In the binding machine of the related art, in a state where the wire W is wound around the reinforcing bars S along the curl guide 50 and the induction guide 51, after the wire W is engaged by the wire engaging body 70, the wire W is fed in the reverse direction in the state where the guide member 53 is moved from the guide position to the retreat position of the wire W.


In this case, the wire is moved toward the reinforcing bars S from the wire W1 of a portion along the curl guide 50 close to the wire feeding unit 3A in the direction along the feeding path of the wire W wound around the reinforcing bars S along the curl guide 50 and the induction guide 51. When the wire W1 of a portion along the curl guide 50 is moved to a position in which the wire comes into contact with the reinforcing bars S, the load of feeding the wire W in the reverse direction increases due to the friction between the wire W and the reinforcing bars S. For this reason, the wire W2 of a portion along the induction guide 51 positioned on an opposite side to the curl guide 50 with respect to the reinforcing bars S cannot be sufficiently pulled back, so that the wire W may not be wound on the reinforcing bars S.


In contrast, according to the reinforcing bar binding machine 1A of the present embodiment, as described above, in a state where the wire W is wound around the reinforcing bars S along the curl guide 50 and the induction guide 51, after the wire W is engaged by the wire engaging body 70, the wire W is fed in the reverse direction in the state where the guide member 53 protrudes to the guide position of the wire W.


Thereby, of the wire W wound around the reinforcing bars S and engaged by the wire engaging body 70, the wire of a portion that is close to the wire feeding unit 3A and can move in the circumferential direction of the loop Ru along the feeding path of the wire W, i.e., the wire W1 of a portion along the curl guide 50 is restricted from moving toward the reinforcing bars S by the guide member 53. In this state, the wire of a portion close to the tip end-side of the wire W, which is engaged by the wire engaging body 70 and thus has not moved in the circumferential direction of the loop Ru along the feeding path of the wire W, i.e., the wire W2 of a portion along the induction guide 51 positioned on the opposite side to the curl guide 50 with respect to the reinforcing bars S is moved toward the reinforcing bars S, so that the wire W2 of a portion along the induction guide 51 is brought into contact with the reinforcing bars S. Then, the wire W is further fed in the reverse direction in a state where the guide member 53 is moved from the guide position to the retreat position of the wire W. Thereby, as shown in FIG. 5F, the wire W1 of a portion along the curl guide 50 is moved toward the reinforcing bars S to cause the wire W1 of a portion along the curl guide 50 to contact the reinforcing bars S, so that the wire W can be securely wound on the reinforcing bars S.
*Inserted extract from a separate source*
Computed values

DFT-r2SCAN gives Y$_2$Ir [Pnma] a magnetic moment per atom of 0.0 μB/atom. DD-r²SCANH with spin-orbit coupling gives AgCd$_2$AlTe$_4$ [I$\bar{4}$2m] an offset of the lowest direct gap above the band gap computed with DD-r²SCANH of 0.00 eV. DFT-r2SCAN gives Y$_3$SiN$_2$(20$\bar{2}$1) surface [P6$_3$/mmc] a surface energy γ of 1.2 J/m^2. DFT-r2SCAN gives Ca$_7$SnV$_8$O$_{16}$(13$\bar{1}$) surface [C2] (remark: may be polar) a surface energy γ of 1.0 J/m^2. r²SCAN+rVV10 gives Cu₂HgSnTe₂Se₂ [C2] a crystal density of 6.63 g/cm^3, an E$_{compound}$ − E$_{competing}$ phases of 23 meV atom⁻¹, an energy of cohesion of 3.09 eV/atom and an electronic DOS g(E$_F$) of 0.01 per eV per atom. DFT-r2SCAN predicts that CrNi$_{27}$Si$_{26}$ [Pm$\bar{3}$m] (treated as non-magnetic) has a crystal density of 6.64 g/cm^3, an energy of cohesion of 4.89 eV/atom and an electronic DOS g(E$_F$) of 0.425 per eV per atom. DFT-r2SCAN gives the (211) surface of Ta2Cu [I4/mcm] a surface energy γ of 2.6 J/m^2. r²SCANh predicts that Zn26InS27 [F-43m] has a crystal density of 4.13 g/cm^3 and an E$_{compound}$ − E$_{competing}$ phases of 33 meV atom⁻¹. r²SCAN+rVV10 predicts that K$_3$NbTe$_4$ [Pnma] has an E$_{form}$ of -1.0 eV/atom. DFT-r2SCAN predicts that Ti$_4$Cu$_2$In$_5$ [I4/mmm] has an E$_{form}$ of -0.1 eV/atom. r²SCAN+rVV10 gives KInO2 [R-3m] a crystal density of 5.40 g/cm^3, an E$_{compound}$ − E$_{competing}$ phases of -136 meV atom⁻¹ and an energy of cohesion of 4.20 eV/atom. DFT-r2SCAN gives MgPdZn(041) surface [Cmcm] a WF of 4.0 eV. DFT-r2SCAN predicts that OsSi$_{15}$C$_{16}$(001) surface [Cm] has a surface energy γ of 2.4 J/m^2. HSE06+D3 predicts that defect chalcopyrite ZnAl$_2$Te$_4$ has an E$_{form}$ of -0.5 eV/atom. a search for surface states (r²SCAN+rVV10) gives luzonite-type InGa$_3$As$_4$ a calculated extension of empty surface states into the gap from the conduction band edge of 0.00 eV, a calculated extent of occupied surface states into the band gap of 0.00 eV and a calculated total extent of surface states into the band gap of 0.00 eV. the study of adsorption in HSE06+D4 (starting from r²SCAN's structures) gives Cr$_8$O$_{21}$(012) surface [P$\bar{1}$] a ΔE_H* (HSE06+D4) of -1.22 eV. r²SCAN+rVV10 predicts that Y$_5$BiTe$_5$ [Cm] has a magnetic moment per atom of 0.0 μB/atom. HSE06+D3 gives Au$_2$SnSe$_2$S [Cmc2$_1$] a calculated bandgap of 0.4 eV. r²SCAN+rVV10 gives Ag$_2$BiCuSe$_4$(102) surface [I$\bar{4}$2m] a WF of 5.5 eV. DFT-r2SCAN gives LaPdPt$_3$B [P6/mmm] an E$_{form}$ of -0.9 eV/atom. r²SCAN+rVV10 predicts that HfSiO4 [I41/amd] has an effective mass of electrons of 2.31 m_0. DFT-r2SCAN predicts that Bi$_{15}$Sc$_{16}$NbO$_{48}$ [P1] has an E$_{form}$ of -2.6 eV/atom. DFT-r2SCAN gives Ti$_2$CuSi$_2$ [P4/mnc] a mean atomic volume of 14 Å^3/atom. DFT-r2SCAN gives InGa$_2$AlO$_6$(40$\bar{1}$) surface [Cm] a surface energy γ of 1.1 J/m^2.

Modified Embodiment of Reinforcing Bar Binding Machine


FIG. 6A is a side view showing an example of a guide member moving mechanism of a second embodiment, FIGS. 6B and 6C are sectional bottom view showing an example of operations of the guide member moving mechanism of the second embodiment, and FIGS. 6D and 6E are sectional front views showing the example of operations of the guide member moving mechanism of the second embodiment. Subsequently, an example of the guide member moving mechanism of the second embodiment is described with reference to the respective drawings. Note that, FIGS. 6B and 6C are sectional views taken along a C-C line of FIG. 6A, and FIGS. 6D and 6E are sectional views taken along a D-D line of FIG. 6A.


While the guide member moving mechanism 54A of the first embodiment is configured to move the guide member 53 to the retreat position by the force of the spring, a guide member moving mechanism 54B of the second embodiment is configured to move the guide member 53 to the guide position by the force of the spring.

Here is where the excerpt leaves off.